PRESIDENT Ferdinand “Bongbong” Marcos Jr. has vetoed the measure establishing a special economic zone and freeport adjacent to the proposed airport city in Bulacan province.
Marcos rejected House Bill (HB) 7575, which seeks the establishment of the Bulacan Airport City Special Economic Zone and Freeport in Bulakan town, because of its provisions that “pose substantial fiscal risks to the country” and its “infringement on or conflict with other agencies’ mandates and authorities”.
“At the foreground, fiscal prudence must be exercised particularly at times when resources are scarce and needs are abundant. While this administration recognizes the objective of the proposed measure to accelerate economic growth in its locality, I cannot support the bill,” he said in a letter dated July 1 and addressed to the Senate President and House Speaker.
Marcos also explained that the enrolled bill “lacks coherence with existing laws, rules, and regulations”, noting that it has no provisions for an audit by the Commission on Audit, procedures for expropriation of lands awarded to agrarian reform beneficiaries, and a master plan for the specific boundaries of the economic zone.
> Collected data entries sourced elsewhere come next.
First-principles data

At the N12 level, B<sub>2</sub>NaNbO<sub>6</sub> (R-3) shows a computed lowest direct bandgap of 3.560 eV.
According to r2SCAN, CuNiRhTa (I-4m2) has a ρλ perpendicular to the c-axis of 14.99 10⁻¹⁶ Ω m² and a ρ × λ parallel to the c axis of 7.740 10⁻¹⁶ Ω m².
At the HISS level, LaNi<sub>2</sub>Si (R-3m) shows a volume per atom of 17.2 Å^3/atom. As measured, LaNi2Si (R-3m) has a volume of 17.63 Å³/atom (293 K, diffraction).
At the LDA level, SrLiZn2Ga (Imm2) shows a computed bandgap of 0.00 eV.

formula; case; theory; remark; result
gas-phase dissociative ionization e⁻ + Mg(EtCp)2 → Mg(EtCp)⁺ + EtCp + 2 e⁻; -; B2GP-PLYP-D3(BJ)//ωB97X-D3(BJ); not checked against measurements; minimum energy thermochemically required for the reaction at 0 K 9.89 eV
bcc Mo(110) / 7.5 C atoms per nm² / CsCl-type NiAl(110) junction; listed from the bottom up, matched at 9:6 surface cells, strained by up to 2.5%, each crystal's close-packed rows turned from the last one's by 16°; LAK + Landauer transport; "the same calculation in r2SCAN missed its lab check on sharp joins of pure metals; an idealized interface"; "AR 1.48 fΩ m²; mean reflection coefficient for electrons arriving from the bottom Mo layer 61.7 %; average electron reflection probability on incidence from the upper NiAl 60.7 %; Landauer conductance per unit cross-sectional area 0.4134 ×10¹⁵ S/m²"
bare Cu(111) slab; "MoO2Cl2 adsorbed on a full inhibitor layer of 3-hexyne (bound by hexyne → C6H9* + ½ H2; 2.7 per nm²), less one molecule per cell,, 1.48 nm² cell"; transition-state theory on r2SCAN+rVV10; "not checked against measurements; with estimated vibrations"; "Arrhenius parameter E_a of molecular desorption at 400 °C 1.64 eV; log10(A_des / s⁻¹) for molecular desorption at 400 °C 17.4; lg(k_des/s⁻¹), molecular desorption, T = 250 °C 1.6; lg(k_des/s⁻¹), molecular desorption, T = 400 °C 5.2; lg(k_des/s⁻¹), molecular desorption, T = 550 °C 7.4"
a-InGaZnO (In:Ga:Zn = 1:4:1); "O atom (bonded to 2 Ga and 1 Zn; 2.91 Å from the defect) at an O vacancy holding two H (charge +2; as one H on metal and a hydroxyl; the missing O was bonded to 3 Ga; nearest metals Ga at 1.8 Å, Ga at 2.4 Å, Ga at 2.8 Å, Ga at 2.9 Å and Ga at 3.1 Å)"; r2SCAN; "such values missed their lab check; a learned potential made the glass; the sign means little, as η is near 1"; "C_Q(¹⁷O) 3.86 MHz; quadrupole asymmetry parameter η 0.90"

Calculated properties

At the r²SCAN level, ZnMgC in F-43m, no. 216 shows a cell volume per atom of 12.1 A^3/atom. According to r²SCAN, PbSnF8 in Cmmm has a cell volume per atom of 13.9 A^3/atom. According to r²SCAN, Rh5Be4Si in R-3m has a cell volume per atom of 10.9 A^3/atom. According to r²SCAN, NiHg7OF in C2/m has a cell volume per atom of 20.7 A^3/atom. At the r2SCAN+rVV10 level, ThCs2As2 in Ibam, no. 72 shows a cell volume per atom of 45.3 A^3/atom. At the r²SCAN level, Pt5CoP in P4/mmm, no. 123 shows a cell volume per atom of 15.0 A^3/atom. According to r2SCAN+U, CaFeF6 in Cc has a cell volume per atom of 13.8 A^3/atom. According to r2SCAN+U, MnZrCl6 in R-3 has a cell volume per atom of 24.8 A^3/atom. According to r²SCAN, FeNa3O2 in Imm2, no. 44 has a cell volume per atom of 17.3 A^3/atom. According to r2SCAN+U, NiLiNaF6 in P321, no. 150 has a cell volume per atom of 11.5 A^3/atom. In experiments on Na2MgC2O6 (R-3), the volume is 10.52 Å³/atom (diffraction). According to PBE0, eitelite Na2MgC2O6 has a cell volume per atom of 10.5 A^3/atom. According to r2SCAN+rVV10, ZnPrLiSb2 in P21/m, no. 11 has a cell volume per atom of 26.0 A^3/atom. In experiments on GdH2 (Fm-3m), the volume is 12.43 Å³/atom (diffraction). At the r²SCAN level, GdH2 in Fm-3m, no. 225 shows a cell volume per atom of 12.3 A^3/atom. At the r2SCAN+rVV10 level, HgTl2Br4 in P21, no. 4 shows a cell volume per atom of 33.8 A^3/atom. According to r²SCAN, CuVS3 in Pnma has a cell volume per atom of 18.0 A^3/atom. At the r2SCAN+U level, Sr3BiFe4O12 in Pmm2 shows a cell volume per atom of 11.7 A^3/atom. At the r²SCAN level, Sn5NbCs2 in Cmcm, no. 63 shows a cell volume per atom of 42.7 A^3/atom. According to PBE, WTiP in P-62m, no. 189 has a cell volume per atom of 14.5 A^3/atom. At the r2SCAN+U level, HfMnO3 in Ibca, no. 73 shows a cell volume per atom of 12.4 A^3/atom. According to r²SCAN, Pb4Pd3Na2 in R-3m, no. 166 has a cell volume per atom of 24.0 A^3/atom. According to r2SCAN+rVV10, SnPbSr2S4 in P2/m, no. 10 has a cell volume per atom of 26.5 A^3/atom. According to r²SCAN, La2FeGaO6 in Amm2 has a cell volume per atom of 14.3 A^3/atom. At the r²SCAN level, Hg2Ti5C3 in R-3m, no. 166 shows a cell volume per atom of 13.8 A^3/atom. According to r²SCAN, Rh3VSm2Si4 in C222, no. 21 has a cell volume per atom of 16.9 A^3/atom. According to r²SCAN, Ba5Ga5Sn in P-6m2 has a cell volume per atom of 31.4 A^3/atom. At the r2SCAN+rVV10 level, MnTl2Te2 in Ibam, no. 72 shows a cell volume per atom of 33.2 A^3/atom. According to PBEsol, GaOs2O6 in P42/mnm has a cell volume per atom of 10.4 A^3/atom. According to r2SCAN+rVV10, MoTa3Se2 in P4mm, no. 99 has a cell volume per atom of 18.6 A^3/atom. In experiments on CrCs2O4 (Pnma), the volume is 20.71 Å³/atom (diffraction). At the r²SCAN level, CrCs2O4 in C2/m, no. 12 shows a cell volume per atom of 21.6 A^3/atom. At the r²SCAN level, AcBiTe in Pnma shows a cell volume per atom of 35.9 A^3/atom. At the HSE06 level, Lu6Sr2O11 in P1, no. 1 shows a cell volume per atom of 13.8 A^3/atom. At the PBE level, CsCl-type LaIn in Pm-3m shows a cell volume per atom of 31.1 A^3/atom.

Simulation summary

Hf<sub>3</sub>C<sub>2</sub>N (space group #164), (10-10) surface, film 5.6 angstroms in thickness
functional: r2SCAN+SOC
density of states within about 0.2 eV of the Fermi level: 0.559 states/eV per atom

YAsO (space group #44), (100) surface, film 7.8 angstroms in thickness
functional: HSE06
density of states within about 0.2 eV of the Fermi level: 0.131 states/eV per atom

rock salt NpTe
functional: PBEsol
density of states within about 0.2 eV of the Fermi level: 4.188 states/eV per atom
mean Fermi velocity: 0.852 10⁵ m/s
spin polarisation near the Fermi level: 89.87 %
largest spin moment on one atom: 3.890 μB

Ta<sub>2</sub>W<sub>3</sub>Mo<sub>2</sub>, (10-11)-cut slab, ~11 Å thick, indexed on the ordered crystal's axes
functional: PBEsol
density of states within about 0.2 eV of the Fermi level: 0.728 states/eV per atom

ordered Zr<sub>0.2</sub>Ti<sub>0.8</sub> (space group #87)
functional: HSEsol
density of states within about 0.2 eV of the Fermi level: 0.908 states/eV per atom

Sc<sub>3</sub>AuGa<sub>2</sub> (space group #123), (110) surface, film 4.8 angstroms in thickness
functional: HSE06
remark: doubtful
density of states within about 0.2 eV of the Fermi level: 0.548 states/eV per atom

SrRh<sub>2</sub>Sn<sub>2</sub> (space group #139)
functional: r2SCAN
density of states within about 0.2 eV of the Fermi level: 0.375 states/eV per atom

Ti<sub>3</sub>AuAl<sub>2</sub> (space group #65), (100) surface, film 7.8 angstroms in thickness
functional: SCAN+rVV10
density of states within about 0.2 eV of the Fermi level: 0.997 states/eV per atom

When Al₂PBi (No. 166) (biaxially strained by +2.4% in the (0001) plane, cell otherwise fixed) is calculated with GGA-PBEsol, the N(EF) is 0.426 states/eV per atom, the ⟨vF⟩ is 9.383 10⁵ m/s, the strain energy per atom is 12.62 meV/atom and the average in-plane stress (tensile positive) is 3.852 GPa.
We ran GGA-PBE on strontium hafnium zirconium oxide (Sr₂HfZrO₆) (No. 127) ((001) plane strained biaxially by +2.4%) and found that its calculated electronic band gap is 3.70 eV.
When Zr₅C₃Si₂ (No. 166) (at 6 GPa) is calculated with GGA-PBE, the calculated electronic band gap is 0.00 eV.
We ran AM05 on Pt₄GeV (No. 187) ((0001) plane strained biaxially by -2.4%) and found that its V/N is 14.4 Å^3/atom.
We ran DFT-LDA on FeSi-type RuSi (P213) and found that its E_f is -0.67 eV per atom. In the lab, RuSi (phase not stated) shows a formation enthalpy of -67 kJ/mol (298 K).
We ran HSE on Ti₂PbSiO₆ (No. 99) (in the unit cell of PbTi₂GeO₆) and found that its calculated electronic band gap is 0.92 eV.
We ran HSE06@PBE on rhombohedral AlLaO₃ and found that its calculated electronic band gap is 5.85 eV. Experimentally, AlLaO3 (R-3c) has a band gap of 5.6 eV (perovskite).
We ran WC on Ni3Ag3Sn2 (Pm) (+3.6% biaxial strain in the (001) plane) and found that its V/N is 16.1 Å^3/atom.
When GeSi₂ (No. 164) (-2.4% uniaxial strain parallel to [1-100]) is calculated with rSCAN, the calculated minimum direct band gap is 1.475 eV.
We ran r²SCAN on the Au-Ag-Bi compound AuAg₂Bi₂ (No. 64) and found that its V/N is 23.6 Å^3/atom.
When hafnium zirconium sulfide (HfZr₃S₈) (No. 115) is calculated with vdW-DF-cx (remark: doubtful: it includes the strain energy of another functional's geometry), the E_f is -1.61 eV per atom.
When SnHg2SeTe2 (P3m1) is calculated with PET-OMat-S (machine-learned potential) (remark: doubtful: it includes the strain energy of another functional's geometry), the E_f is -0.13 eV per atom.
When YGe₂InTe₅ (No. 156) ((0001) plane strained biaxially by -2%) is calculated with rev-vdW-DF2, the V/N is 29.4 Å^3/atom.
When Cd₂SeTe (No. 166) (-1.2% uniaxial strain parallel to [0001]) is calculated with WC, the D(E) averaged from about 0.2 eV below to about 0.2 eV above EF is 0.341 states/eV per atom and the ⟨vF⟩ is 4.499 10⁵ m/s.
We ran r²SCAN on the Ag-Cu-Al compound AgCu₂Al (No. 160) (at 1.5 GPa) and found that its relative volume change is -1.082 %.
When a sheet of VNbTe4 is calculated with DFT-LDA, the E_f is -0.30 eV per atom.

He added that the proposed measure grants the proposed economic zone authority “rule-making powers relative to environmental protection that is not found in the charter of other economic zones,” as well as “blanket powers to handle technical airport operations in contravention of existing aeronautical laws”.
Marcos also noted that the proposed economic zone is located “in close proximity” to the Clark Special Economic Zone, which is “against the government’s policy on creating special economic zones in strategic locations”.
Additional burden on taxpayers
Marcos also said that he decided to veto HB 7575 because it would be an additional burden to the taxpayers.
He said the measure was in contrast to the government’s objective of developing a tax system with low rates and a broad tax base, as it “will significantly narrow our tax base with its mandated incentives applicable to registered enterprises”.
“As the system would be rendered incapable of generating a yield sufficient to sustain the country’s social and economic infrastructure, the government would be forced to seek new sources of revenue through additional taxes or borrowings in the future. In the end, it is the taxpayers who will ultimately bear the brunt of the burden,” Marcos said.